Summary of this case from Mack v. Williams

Opinion

80838

09-23-2021

STEVE EGGLESTON, Appellant, v. GEORGINA STUART; CLARKCOUNTY, NEVADA; LISA CALLAHAN;AND BRIAN CALLAHAN, Respondents.

McFarling Law Group and Emily M. McFarling, Las Vegas, for Appellant. Olson Cannon Gormley & Stoberski and Felicia Galati, Las Vegas, for Respondents Clark County, Nevada, and Georgina Stuart. Brian Callahan, New Lenox, Illinois, Pro Se.


Appeal from a district court order dismissing an action raising federal civil rights and state law tort claims for failure to exhaust administrative remedies. Eighth Judicial District Court, Clark County; Douglas Smith, Judge.

McFarling Law Group and Emily M. McFarling, Las Vegas, for Appellant.

Olson Cannon Gormley & Stoberski and Felicia Galati, Las Vegas, for Respondents Clark County, Nevada, and Georgina Stuart.

Brian Callahan, New Lenox, Illinois, Pro Se.

Lisa Callahan, New Lenox, Illinois, Pro Se.

BEFORE THE SUPREME COURT, PARRAGUIRRE, STIGLICH, and SILVER, JJ.

OPINION

SILVER, J.

——

◆ **Activity list**:
(1) List every respondent named in the court opinion on the Eggleston appeal.
(2) In one to three sentences, please explain why the district court dismissed the action, according to the court opinion on the Eggleston appeal.

——

Relaxed crystal structures

LaPtP (P-6m2), relaxed in r2SCAN:
{"group": "P-6m2", "cell": {"a": 4.23, "c": 4.105}, "sites": [["La", "1a", 0, 0, 0], ["Pt", "1d", "1/3", "2/3", 0.5], ["P", "1f", "2/3", "1/3", 0.5]]}

AcPtP (P-6m2), relaxed in r2SCAN:
{"group": "P-6m2", "cell": {"a": 4.312, "c": 4.249}, "sites": [["Ac", "1a", 0, 0, 0], ["Pt", "1d", "1/3", "2/3", 0.5], ["P", "1f", "2/3", "1/3", 0.5]]}

RaPtP (P-6m2), relaxed in r2SCAN:
{"group": "P-6m2", "cell": {"a": 4.194, "c": 5.021}, "sites": [["Ra", "1a", 0, 0, 0], ["Pt", "1d", "1/3", "2/3", 0.5], ["P", "1f", "2/3", "1/3", 0.5]]}

AcPtP (P63/mmc), relaxed in r2SCAN:
{"group": "P6_3/mmc", "cell": {"a": 4.3, "c": 8.542}, "sites": [["Ac", "2a", 0, 0, 0], ["Pt", "2c", "1/3", "2/3", 0.25], ["P", "2d", "1/3", "2/3", 0.75]]}

N 11.108 0.929 13.682
N 3.18 3.636 13.681
N 9.55 3.637 13.664
N 6.363 3.671 13.654
N 1.554 6.449 13.667
N 4.804 6.446 13.677
N 7.928 6.449 13.666
N 11.172 6.447 13.659
N 12.731 9.145 13.665
N 3.181 9.186 13.657
N 6.363 9.15 13.674
Al 3.181 1.833 14.287
Ga 6.364 1.834 14.297
Al 9.547 1.835 14.278
Ga 12.73 1.836 14.295
Ga 1.585 4.592 14.29
Ga 4.773 4.591 14.299
Ga 7.958 4.592 14.287
Ga 11.138 4.592 14.289
Ga 3.179 7.347 14.294
Al 6.367 7.348 14.28
Ga 9.55 7.346 14.29
Al 12.729 7.347 14.278
Ga 1.586 10.103 14.294
Ga 4.774 10.105 14.298
Ga 7.958 10.102 14.292
Ga 11.138 10.1 14.29
N 3.182 1.836 16.174
N 9.548 1.838 16.169
N 6.365 1.872 16.247
N 12.732 1.873 16.246
N 1.557 4.576 16.242
N 4.804 4.576 16.248
N 7.927 4.576 16.241
N 11.171 4.577 16.241
N 12.731 7.35 16.168
N 3.18 7.385 16.245
N 6.366 7.35 16.169
N 9.55 7.386 16.242
N 1.618 10.089 16.245
N 4.743 10.09 16.248
N 7.989 10.089 16.244
N 11.109 10.088 16.243
Ga 7.964 0.921 16.85
Ga 11.133 0.921 16.848
Al 6.367 3.675 16.846
Ga 9.549 3.669 16.849
Al 12.731 3.676 16.846
Ga 7.952 6.435 16.849
Al 3.181 9.189 16.846
Ga 6.366 9.181 16.85
Al 9.549 9.188 16.846
Ga 1.595 0.921 16.851
Ga 4.768 0.922 16.853
Ga 3.18 3.668 16.851
Ga 1.582 6.435 16.85
Ga 4.78 6.436 16.85
Ga 11.146 6.435 16.851
Ga 12.731 9.181 16.851
N 6.367 3.678 18.735
N 12.732 3.678 18.735
N 3.182 9.192 18.735
N 9.549 9.191 18.735
N 1.623 0.94 18.805
N 4.742 0.94 18.806
N 7.991 0.94 18.804
N 11.108 0.939 18.803
N 3.182 3.64 18.805
N 9.55 3.64 18.803
N 1.557 6.453 18.805
N 4.807 6.454 18.804
N 7.926 6.453 18.803
N 11.174 6.454 18.805
N 6.366 9.154 18.803
N 12.732 9.153 18.805
Al 3.182 1.84 19.406
Ga 6.367 1.847 19.408
Al 9.55 1.841 19.406
Ga 12.732 1.846 19.407
Ga 1.584 4.593 19.407
Ga 4.781 4.593 19.405
Ga 7.953 4.593 19.407
Ga 11.146 4.594 19.409
Ga 3.182 7.36 19.406
Al 6.367 7.354 19.404
Ga 9.55 7.361 19.408
Al 12.733 7.354 19.408
Ga 1.596 10.108 19.407
Ga 4.769 10.108 19.406
Ga 7.963 10.109 19.407
Ga 11.135 10.108 19.407
N 3.184 1.842 21.294
N 9.551 1.844 21.296
N -0.001 7.356 21.298
N 6.368 7.357 21.292
N -0.001 1.88 21.365
N 6.367 1.882 21.366
N 1.559 4.579 21.366
N 4.81 4.58 21.363
N 7.927 4.58 21.365
N 11.175 4.581 21.367
N 3.184 7.394 21.364
N 9.55 7.396 21.367
N 1.623 10.095 21.364
N 4.742 10.096 21.362
N 7.99 10.098 21.364
N 11.109 10.096 21.364
Ga 1.598 0.928 21.964
Ga 4.77 0.928 21.964
Ga 7.966 0.93 21.966
Ga 11.134 0.928 21.966
Al -0.001 3.679 21.965
Ga 3.186 3.672 21.962
Al 6.369 3.682 21.967
Ga 9.55 3.674 21.967
Ga 1.586 6.44 21.962
Ga 4.784 6.44 21.959
Ga 7.951 6.44 21.963
Ga 11.148 6.442 21.967
Al 3.184 9.197 21.961
Ga 6.366 9.188 21.962
Al 9.549 9.199 21.963
Ga 12.733 9.189 21.963
N 1.629 0.947 23.923
N 4.742 0.947 23.922
N 11.106 0.947 23.927
N 7.995 0.953 23.925
N 3.188 3.641 23.92
N 9.553 3.644 23.928
N -0.001 3.679 23.86
N 6.371 3.686 23.862
N 1.561 6.457 23.923
N 4.814 6.458 23.917
N 7.921 6.458 23.92
N 11.176 6.462 23.931
N -0.001 9.16 23.924
N 3.185 9.201 23.854
N 6.366 9.159 23.919
N 9.548 9.206 23.856
Ga 0 1.844 24.52
Al 3.187 1.845 24.529
Al 9.551 1.849 24.539
Ga 6.367 1.854 24.521
Ga 1.591 4.59 24.509
Ga 4.782 4.6 24.519
Ga 7.959 4.601 24.527
Ga 11.149 4.597 24.52
Al 0.005 7.362 24.521
Ga 3.193 7.367 24.502
Al 6.367 7.362 24.525
Ga 9.54 7.373 24.507
Ga 1.599 10.116 24.514
Ga 4.773 10.117 24.518
Ga 7.957 10.121 24.516
Ga 11.136 10.117 24.518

——

◆ **Answer list**:
(1)
- Georgina Stuart
- Clark County, Nevada
- Lisa Callahan
- Brian Callahan

(2) The district court dismissed the action, which raised federal civil rights and state law tort claims, for failure to exhaust administrative remedies.